By now you’ve heard about the floridly tone deaf Pepsi ad. You know, the almost three minute ad, what Pepsi called a mini movie, where, at the end of a multicultural protest – about something – the young model Kendall Jenner offers a Pepsi to a police officer among a line of riot officers. When he cracks open the Pepsi, all those multicultural millennials cheer and embrace. Because the sound of a Pepsi can opening apparently solves everything – racism, homophobia, gender inequality, maybe something else – and it even turns a self-absorbed model into a leader in the fight for… um… peace, hope, and beautiful models?

Pepsi did bring people together, in hatred of their stupid commercial. The Twitter jokes and GIFs about the train wreck of a commercial will brighten your day.  

Pepsi was inserted into photos of iconic civil rights moments, like a woman holding a Pepsi up to a tank at Tiananmen Square. A 1960s photo of cops about to beat a black man, with the caption, “Kendall, please give them a Pepsi!” Some people expressed outrage, accusing Pepsi of appropriating the Black Lives Matter movement.

After letting it hang out there and stink up the airwaves for a day, Pepsi pulled the ad.  They released an apology that didn’t actually stink:

“Pepsi was trying to project a global message of unity, peace and understanding. Clearly we missed the mark, and we apologize. We did not intend to make light of any serious issue. We are removing the content and halting any further rollout. We also apologize for putting Kendall Jenner in this position.”

It was direct, and the company accepted responsibility and acknowledged that they missed the mark. Fine. The blowback won’t hurt Pepsi’s bottom line. The ad agency, however, might be another story.

Every fiasco is a potential teachable moment. In this case we might want to explore how can a company with vast advertising resources be so completely tone deaf? Think about it. This is a campaign that could only be created by the biggest committee possible. The groupthink in that room or rooms where this was green-lit must have been intense.

Pepsi and the people behind the ad surely weren’t trying to make light of important issues, even though that’s how it came off. In promoting peace and union and harmony – through drinking Pepsi of course! – the creative team made the least offensive ad they could. I admit that it’s very tricky, though probably not impossible, to develop a Pepsi ad that doesn’t appropriate and dumb down significant social justice issues at all.

It’s possible that they were trying to do a modern update of the 1971 “hilltop” Coke ad.  That ad has been taught in college courses for decades. There’s a little bit of alchemy in developing a memorable and moving – and not offensive – creative campaign. But there are some practical considerations, too.

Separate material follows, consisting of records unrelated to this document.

Estimates, from a fitted model

Columns: ML-estimated ion-clamped dielectric constant; ML-estimated heat of formation [eV/atom]; ML-estimated average atomic volume [Å³]; ML-estimated highest zone-centre phonon frequency [wavenumbers]
GeC (germanium carbide), 7.3 0.12 11.9 772
Ba2ErF7, 2.3 -4.29 16.1 458
Rb2SiAs2 (#72), 5.6 -0.55 32 472
TaI5 (tantalum pentaiodide), 6.6 -0.47 39 214
NdO2, 4.2 -3.24 13.9 704
Pb3ZnNb2O9, 5.9 -2.10 13.5 798
YbCuO2, 4.3 -2.50 14.7 673
Mg5In4Se3S8, 5.4 -1.19 23 412
Cd2SnS4, 5.9 -0.66 23 347
Ta0.0046Al0.64In0.13P0.2254N, 4.5 -1.17 11.5 978
Fe2V2O7, 6.6 -2.10 11.5 789
Ba0.7Sr0.3F2, 2.1 -4.19 18.6 311
Ni2PbF8, 2.5 -2.08 12.6 567
Y2Te5O13, 4.5 -1.89 14.9 793
Sr3Bi2O6, 4.5 -2.27 17.7 572
Al0.9La0.1As, 9 -0.66 23 398
Al0.68In0.32P (#216), 7.9 -0.62 22 440
Ca3RhN3, 8 -0.81 15.9 773
Al0.64In0.13Ga0.23N0.92O0.08, 4.4 -1.31 11.3 818
NiAl2S4, 6.0 -1.13 18.4 517
PCl5, 3.3 -0.75 28 608
TiAg2Cl6, 4.2 -1.27 24 366
CoBi0.27Sb1.73Te4, 30 -0.17 28 196
MnTlIn2Ag3S6, 6.6 -0.55 23 352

Learned estimates of DFT results for known or invented materials (not simulated directly):

[ML-HSE06] 56.9Al2O3–26.6La2O3–16.5SiO2 glass (mol%) (remark: a learned potential made the glass): predicted band gap including tail states = 5.35 eV
[ML-HSE06] Si0.87Ti0.1Mg0.03O1.133N0.558 glass (remark: a learned potential made the glass): predicted band gap including tail states = 3.16 eV
[ML-r2SCAN+D3] Ga6Se4Sb3Te87 glass (remark: a learned potential made the glass): predicted band gap (tail states excluded) = 0.85 eV
[ML-HSE06] amorphous Al66La26Te8 oxide (remark: a learned potential made the glass): predicted band gap including tail states = 4.87 eV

# A fitted model's guesses

At the ML-r2SCAN meta-GGA level, crystalline Rh3Hf on amorphous ZrO2 (remark: a learned potential made the glass; this method failed a lab check) shows an effective work function of 4.28 eV.

At the ML-r2SCAN, quasi-harmonic to first order level, cubic Al2Ge3 (Fm-3m, #225) shows a mean linear thermal expansion at 300 K by r2SCAN of 11.0 10⁻⁶/K.

According to ML-r2SCAN meta-GGA, Cu alloyed with N (T = 900 K) has a free energy of segregation to grain boundaries of -0.56 eV.

At the ML-r2SCAN meta-GGA level, tetragonal Rh6MgY5 (P-4n2, #118) shows a bulk modulus of 114 GPa.

According to ML-r2SCAN with HSE06 band edges, Mo3S4 on a ZnTe(001) substrate (remark: this method failed a lab check) has an electron barrier of 1.49 eV.

According to ML-r2SCAN+rVV10, the hexagonal BN(0001)/cubic PbSe(100) interface, lattice match 4 (remark: this method failed a lab check) has a work of separation of 0.34 J/m².

According to ML-RPBE, the tetragonal Al8Ag4Rb(110) surface (I4/mmm, #139) has an adsorption energy of N by RPBE of -0.73 eV.

According to ML-r2SCAN+rVV10, the CsCl-type NdZn(110)/tetragonal TeO2(101) interface, lattice match 2 (remark: this method failed a lab check) has a work of separation of 3.23 J/m².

Formula  Symmetry  System  Method  Remark  Result
monoclinic KRbLi$_2$CeTe$_4$ (10-1)  No. 12  from the bulk band edges  ML-DFT-HSE06  -  valence band maximum below the vacuum level 4.84 eV
PtSn on In2AsP(110)  -  -  ML-r²SCAN with HSE06 band edges  this method failed a lab check  n-type Schottky barrier height 0.02 eV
1. SiO<sub>2</sub>(101) [I-42d] with a trigonal Ti<sub>2</sub>O(10-10) overlayer: ML-r2SCAN+rVV10 with HSE06 band edges (remark: this method failed a lab check) n-type Schottky barrier height 2.4 eV
2. Ca2ZrGa2 (P4/mbm): ML-r²SCAN bulk modulus B 52 GPa
3. non-crystalline SiYTaON (14.4 at.% Si, 14 at.% Y, 7.6 at.% Ta, 54.4 at.% O and 9.6 at.% N): an ML model of a learned potential density ρ 4.9 g cm⁻³
4. TcRh3 (P63/mmc), (10-12) surface: ML-r²SCAN surface energy 2.7 J m⁻²
5. non-crystalline SiScSrYON (19.9 at.% Si, 11.4 at.% Sc, 4.9 at.% Sr, 4.5 at.% Y, 40.9 at.% O and 18.4 at.% N): an ML model of a learned potential density ρ 3.5 g cm⁻³
6. hexagonal Ru(10-10) grown on orthorhombic SrNbO<sub>3</sub>(010): ML-r2SCAN+rVV10 (remark: this method failed a lab check) work of separation 3.2 J m⁻²
7. RbTl<sub>3</sub>Sn<sub>2</sub>Se<sub>4</sub>O<sub>16</sub> (P2<sub>1</sub>): ML-HSE predicted E<sub>gap</sub> 4.4 eV
8. LaScNb6O12 (P-31m): ML-r2SCANh static dielectric constant 17
9. Sr<sub>0.5</sub>Ca<sub>0.5</sub>SnO<sub>3</sub>/PbTiO<sub>3</sub>, coherently strained to (001)-oriented Ca<sub>0.5</sub>Pb<sub>0.5</sub>SnO<sub>3</sub>: an ML model of a dielectric-dependent hybrid + SOC (remark: this method failed a lab check) barrier height for electrons going from Sr<sub>0.5</sub>Ca<sub>0.5</sub>SnO<sub>3</sub> to PbTiO<sub>3</sub> -0.4 eV
10. KSr<sub>3</sub>RuO<sub>6</sub> (R-3c): ML-r²SCAN static dielectric constant 14
11. Se<sub>2</sub>S<sub>4</sub> (P2<sub>1</sub>/c): ML-r2SCAN+rVV10 predicted E<sub>gap</sub> 1.9 eV
12. KAgCrO<sub>4</sub> (P2<sub>1</sub>/m): ML-r²SCAN static dielectric constant 8
13. amorphous Si27As13Te40Se20: ML-r2SCAN+D3 (remark: a learned potential made the glass) ΔE<sub>f</sub> -0.1 eV atom⁻¹
14. In(101) deposited on BaO-terminated BaSnO<sub>3</sub>(001) (cubic perovskite type): ML-r2SCAN+rVV10 with HSE06 band edges n-type Schottky barrier height -0.5 eV
15. K<sub>10</sub>Ti<sub>5</sub>Cd<sub>3</sub>Hg<sub>2</sub>Se<sub>20</sub> (I-42m): ML-r²SCAN predicted E<sub>gap</sub> 1.9 eV
16. non-crystalline Se-As-Te-Sb (23 at.% As, 12 at.% Te and 8 at.% Sb, balance Se): ML-r2SCAN+D3 (remark: a learned potential made the glass) predicted bandgap energy with band tails omitted 1.4 eV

## Y3Cu2Ag (space group I4/mmm)
ML-r2SCAN results
interband ε2 (1.25 eV): 12.6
{"compound": "LaRuGa2", "space_group": "Amm2", "method": "ML-r2SCAN", "plasma frequency [eV]": 3.39}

compound, symmetry, case, theory, remark, result
Fm-3m ScAs(100) on R-3m Bi2Te3(0001), -, -, ML-r²SCAN+rVV10, this method failed a lab check, work of separation W_sep 0.4 J m⁻²
Sb3Y5, I4/mmm, -, ML-r2SCAN meta-GGA, -, intraband plasma energy at the r2SCAN level 2.8 eV
AlNbO4 (20-1) [C2/m] on Bi2O2Se (101) [I4/mmm], -, -, ML-r²SCAN+rVV10 with HSE06 band edges, -, valence band offset of AlNbO4 with respect to Bi2O2Se -1.6 eV
stannite-type CdCu2GeTe4, -, "neutral tellurium-site vacancy (V_Te), Te-rich conditions", ML-r²SCAN+rVV10, -, formation energy 2.0 eV
AgBi2Rb5, P63/mmc, -, ML-r²SCAN+rVV10, -, bulk modulus B 13 GPa
NbPd3 (001) [I4/mmm] deposited on MgSc2S4 (110) [Fd-3m], -, -, ML-r²SCAN+rVV10 with HSE06 band edges, this method failed a lab check, electron injection barrier 0.3 eV
crystalline ScZr on amorphous HfO2, -, -, ML-r2SCAN meta-GGA, a learned potential made the glass, unrelaxed Wad 4.2 J m⁻²
Os (0001) bonded to Ga-terminated Ti2GaC (0001), -, -, ML-r²SCAN+rVV10, this method failed a lab check, work of separation W_sep 4.3 J m⁻²
Au2(SeO3)2(SeO4), Cmc21, Ho on Au's site, ML-HSE06 hybrid DFT, further charges may be stable; 4f levels left out, acceptor level (0/−) above Ev 2.5 eV
a-Ni0.46Fe0.32B0.22, -, -, ML-r2SCAN meta-GGA, a learned potential made the glass, energy of formation from the elements 0.0 eV per atom
Fm-3m KCl(110) on F-43m CdS(100), -, -, ML-r²SCAN+rVV10, this method failed a lab check, work of separation W_sep 0.5 J m⁻²
Cd2MoO6Ta, P21/c, -, ML-r²SCAN+U, without LO-TO splitting, highest-frequency Γ mode without LO–TO splitting 803 cm-1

Here’s one thing I’m pretty sure of, though. Most of the people who conceived this commercial/mini-movie were white, male and not millennials.  There’s a 3 percent conference, which is based on the statistic – it’s a little higher now – that only 3 percent of creative directors in ad agencies were women. Only two percent of creative directors are black.

You have to source material to people who understand the experience. It happens in Hollywood too. Take the success of the recent film, “Get Out,” the hybrid horror/social satire film about a terrifying experience of being a black man in a sea of white people. “Get Out” couldn’t have been written by a white man. It comes from the mind of someone who has lived that culture. A typical white Hollywood executive wouldn’t have written it and wouldn’t have green-lit it.

Maybe the next company that screws up as bad as Pepsi should hire “Get Out” creator Jordan Peele to make their apology ad.